Here are some more of Front Rank’s range of wonderful personality figures. On the left is Marshal Soult, wearing a cloak slung over his left shoulder. On the right is a general wearing his greatcoat, along with his ADC.
The group on the left in the above picture contains two figures by Essex Miniatures (one at the far left, the other obscured in the centre) and two by Wargames Foundry. The difference in style between these two manufacturers is obvious from close up, but is fine from the arms-distance at which you normally view wargaming figures.
On the right is a group of Perry Miniatures’ command figures. Marshal Ney is leaning on the map-covered table, with Soult and Drouot on either side.

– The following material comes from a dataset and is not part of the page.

Simulation summary

At the r2SCAN level, an O atom (bonded to 2 Ga and 1 Zn; 3.67 Å from the defect) at an O vacancy (charge +2; the missing O was bonded to 2 In and 1 Zn; nearest metals In at 2.2 Å, Ga at 2.4 Å, Zn at 2.7 Å, Ga at 3.0 Å and In at 3.0 Å) in amorphous form of InGaZnO<sub>4</sub> (remark: not checked against measurements; a learned potential made the glass; without the cell's charged background, about 0.2 eV higher per unit of positive charge; with the core hole its sign may differ) shows an initial-state O 1s core-level binding energy shift relative to the O average in the defect-free film of 0.20 eV and an initial-state O 1s core-level binding energy shift relative to the same atom in the defect-free structure of -0.27 eV.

This mounted general wearing a cuirass is produced by Wargames Foundry. I like the pose of this figure, and also of his horse – they go well together. The small road-sign at the back of the base is an out-of-production scenic item that used to be produced by New Zealander, Mark Strachan.
This is one of my favourite command stands. At the right is General de Brigade Chouard of the 2nd Brigade of Carabiniers. He is accompanied by an aide on the rearing horse. These are both Front Rank figures.
Generals of this period always need ADCs to gallop their orders round the field of battle. This nice mounted ADC came as part of Wargames Foundry’s French campsite set. His light blue arm-band indicates that he is the ADC to a General of Brigade. I based him as if he was asking directions from a couple of infantrymen.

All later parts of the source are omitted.